Types of the 2¢ Washington
Flat Plate and Rotary: Types I, Ia, II, and III 

Ten Areas that Distinguish Types I, Ia, II, and III

1 Left Ribbon (end) I, Ia and II from III
2 Right Ribbon I, Ia and II from III
3 Toga Rope I from Ia and II 
4 Toga Button I from Ia and II 
5 Right Ribbon (middle) I and Ia from II and III
6 Line Between Cheek and Sideburn I and Ia from II from III
7 Line Under Ear I and Ia from II from III
8 Curve of Mouth I, Ia and II from III
9 Locks of Hair I and Ia from II from III
10 Top Right Laurel Berry I, Ia and II from III

Only the flat plate and rotary press printings of the 2c Washington may have the following types. Be aware that many of these stamps have similar traits compared to the offset stamps. In particular, many of these stamps have 4 rows of 3 dots above the lip, a characteristic of the Type VII offset stamp. Looking for a particular Type of offset stamp on a flat plate or rotary stamp can be frustrating and time-consuming. First determine if the stamp is engraved  i.e. flat plate or rotary press, or not engraved, i.e. offset. If your stamp is offset, you are on the wrong page and should go here:

2c Offset - Types IV-VII 

Further, while Type I is found on both flat plate and rotary stamps, Type Ia is found ONLY on flat plate stamps, and Type II and Type III ONLY on rotary press stamps. Before determining the Type of the 2c stamp, it is highly recommended that you determine the method of printing. In particular, the scarce 2c Type Ia stamp is NEVER found on a rotary press stamp and the 2c Type II stamp is NEVER found on the flat plate stamp. Another way to put it is that if the stamp has a strong toga rope line and button, it is either Type Ia if it is flat plate and Type II if it is rotary and has only one line of shading in the ribbons, see below

W/F Stamp Printing Methods

To use this identification guide, you will need to link to the appropriate page by clicking on the appropriate number on either the picture or in the chart below. The following chart provides links to a comparison of each of the Types for all ten areas. Most of these stamps can be identified using areas 1 through 5. In fact, the vast majority of these stamps can be sorted by type by examining only areas 1 and 3, the left ribbon and the toga rope. The areas 6 through 10 have more subtle differences, but with practice they will become great tools in your identification arsenal. In the case of a cancellation covering these areas, or if the ink is light, or you simply have a faded copy, you will need to examine many of the areas. In particular, if you think the stamp is a scarcer variety, you should examine all of the areas for positive identification. A powerful magnifying glass, microscope, or a high resolution scan (600 to 1200 dpi) will greatly aid in identifying the type.

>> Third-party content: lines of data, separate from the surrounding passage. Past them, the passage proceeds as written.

First-principles data

gaseous Si(tBu)Cl2, name: (tert-butyl)dichlorosilicon | r2SCAN-D4//ωB97X-D3(BJ) (remark: not checked against measurements) | VIE: 8.05 eV | adiabatic ionisation energy: 7.09 eV | vertical electron affinity: 1.17 eV | anion VDE: 2.69 eV
gaseous Si(nBu)F2, name: butyldifluorosilicon | B2GP-PLYP-D3(BJ)//ωB97X-D3(BJ) (remark: not checked against measurements) | VIE: 8.48 eV | adiabatic ionisation energy: 6.98 eV | vertical electron affinity: 0.84 eV | anion VDE: 2.15 eV
gaseous InMe(OAc), name: (acetato)(methyl)indium | CCSD(T)//ωB97X-D3(BJ) (remark: not checked against measurements) | VIE: 7.58 eV | adiabatic ionisation energy: 6.50 eV | vertical electron affinity: 1.35 eV | electron affinity E(optimized neutral) − E(optimized anion): 1.83 eV | anion VDE: 2.33 eV
gaseous CoO2, name: cobalt dioxide | ωB97M-V//ωB97X-D3(BJ) (remark: not checked against measurements; a ground state's spin is unsure; spin-contaminated) | VIE: 10.67 eV | vertical electron affinity: 3.05 eV | electron affinity E(optimized neutral) − E(optimized anion): 3.20 eV
gaseous MgBr(NH2), name: amidobromomagnesium | ωB97M-V//ωB97X-D3(BJ) (remark: not checked against measurements) | VIE: 9.21 eV | adiabatic ionisation energy: 8.92 eV | vertical electron affinity: 0.13 eV | electron affinity E(optimized neutral) − E(optimized anion): 0.56 eV | anion VDE: 1.26 eV
gaseous GeMe(SiH3), name: methyl(silyl)germanium | ωB97M-V//ωB97X-D3(BJ) (remark: not checked against measurements) | VIE: 8.21 eV | adiabatic ionisation energy: 7.67 eV | vertical electron affinity: 1.09 eV | electron affinity E(optimized neutral) − E(optimized anion): 1.25 eV | anion VDE: 1.34 eV
gaseous GaMe3(NMe3), name: trimethyl(trimethylamine)gallium | r2SCAN-D4//ωB97X-D3(BJ) (remark: not checked against measurements) | VIE: 8.32 eV | adiabatic ionisation energy: 7.43 eV
gaseous S(O)H2, name: dihydridooxosulfur | B2GP-PLYP-D3(BJ)//ωB97X-D3(BJ) | VIE: 10.25 eV
gaseous ZnMe(tBu), name: (tert-butyl)(methyl)zinc | ωB97M-V//ωB97X-D3(BJ) | VIE: 8.38 eV
gaseous GeH2(tBu), name: (tert-butyl)dihydridogermanium | PBE0-D3(BJ)//ωB97X-D3(BJ) (remark: not checked against measurements) | VIE: 7.78 eV | adiabatic ionisation energy: 6.95 eV | vertical electron affinity: 0.84 eV | electron affinity E(optimized neutral) − E(optimized anion): 1.49 eV | anion VDE: 1.96 eV
gaseous InClI, name: chloroiodoindium | B2GP-PLYP-D3(BJ)//ωB97X-D3(BJ) (remark: not checked against measurements) | VIE: 8.51 eV | adiabatic ionisation energy: 7.70 eV | electron affinity E(optimized neutral) − E(optimized anion): 3.30 eV
gaseous CuCl(NH2), name: amidochlorocopper | CCSD(T)//ωB97X-D3(BJ) (remark: not checked against measurements; lacks the spin-orbit correction) | VIE: 9.92 eV
gaseous CH2CN, name: cyanomethyl radical | CCSD(T)//ωB97X-D3(BJ) (remark: not checked against measurements) | VIE: 10.25 eV | vertical electron affinity: 1.47 eV | anion VDE: 1.58 eV
gaseous SiH3(hfac), name: (hexafluoroacetylacetonato)silane | ωB97M-V//ωB97X-D3(BJ) (remark: not checked against measurements) | VIE: 10.45 eV | adiabatic ionization energy (cation is a weakly bound complex of fragments): 9.22 eV | vertical electron affinity: 1.14 eV | electron affinity E(optimized neutral) − E(optimized anion): 2.04 eV | anion VDE: 2.81 eV
gaseous YBr2(NH2), name: amidodibromoyttrium | B2GP-PLYP-D3(BJ)//ωB97X-D3(BJ) (remark: not checked against measurements) | VIE: 9.83 eV | adiabatic ionisation energy: 9.07 eV | vertical electron affinity: 0.95 eV | electron affinity E(optimized neutral) − E(optimized anion): 1.10 eV | anion VDE: 1.25 eV
gaseous SiFBr3, name: tribromofluorosilane | B2GP-PLYP-D3(BJ)//ωB97X-D3(BJ) | VIE: 10.82 eV | adiabatic ionisation energy: 10.55 eV
gaseous SFCl, name: chlorofluorosulfur | PBE0-D3(BJ)//ωB97X-D3(BJ) (remark: not checked against measurements) | VIE: 9.73 eV | anion VDE: 3.49 eV
gaseous MoCl(CO), name: carbonylchloromolybdenum | PBE0-D3(BJ)//ωB97X-D3(BJ) (remark: not checked against measurements) | VIE: 8.52 eV | adiabatic ionisation energy: 8.08 eV | electron affinity E(optimized neutral) − E(optimized anion): 1.44 eV | anion VDE: 1.76 eV
gaseous FeBr(CO)3, name: bromotricarbonyliron | r2SCAN-D4//ωB97X-D3(BJ) (remark: not checked against measurements; a ground state's spin is unsure) | VIE: 8.70 eV | adiabatic ionisation energy: 8.55 eV | vertical electron affinity: 1.67 eV | electron affinity E(optimized neutral) − E(optimized anion): 3.01 eV
gaseous MeCH=NH, name: ethanimine | ωB97M-V//ωB97X-D3(BJ) | VIE: 10.21 eV | adiabatic ionisation energy: 9.38 eV
gaseous ZnHMe, name: hydrido(methyl)zinc | ωB97M-V//ωB97X-D3(BJ) (remark: not checked against measurements) | VIE: 10.06 eV | adiabatic ionisation energy: 9.50 eV
gaseous YOBr, name: bromooxoyttrium | ωB97M-V//ωB97X-D3(BJ) (remark: not checked against measurements) | VIE: 9.29 eV | adiabatic ionisation energy: 8.84 eV | vertical electron affinity: 1.22 eV | electron affinity E(optimized neutral) − E(optimized anion): 1.32 eV | anion VDE: 1.37 eV
gaseous InI3, name: indium triiodide | ωB97M-V//ωB97X-D3(BJ) (remark: not checked against measurements) | VIE: 9.63 eV | adiabatic ionisation energy: 9.25 eV | electron affinity E(optimized neutral) − E(optimized anion): 2.45 eV
gaseous SnCl3(OH), name: trichloro(hydroxo)tin | B2GP-PLYP-D3(BJ)//ωB97X-D3(BJ) (remark: not checked against measurements) | VIE: 11.97 eV | adiabatic ionisation energy: 11.19 eV | vertical electron affinity: 1.03 eV | electron affinity E(optimized neutral) − E(optimized anion): 2.25 eV | anion VDE: 3.65 eV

Since the value of a particular stamp is often determined by the design type, it is little wonder that there are many forgeries in which the more common design is altered to look like the more expensive design. A common alteration is to make a Type II stamp out of a Type III stamp by simply scratching out one of the red lines in the ribbon ends. Since there are many other features that distinguish the Type II stamps from the Type III stamps, this doesn't fool many seasoned collectors.

The Type I can be altered to look like a Type Ia by strengthening the Toga rope and button. This alteration can be detected by placing a piece of foil over the suspect area, rubbing lightly and examining the impression made. If the design was altered the impression will be that of the weaker type I stamp, since only the engraved portion will show up in the impression, anything drawn in will not. Since Type Ia stamps are rare, Scott 482a and Scott 500, this test should be done in every case to eliminate obvious fakes. We highly recommend having ALL type Ia stamps certified before buying or selling.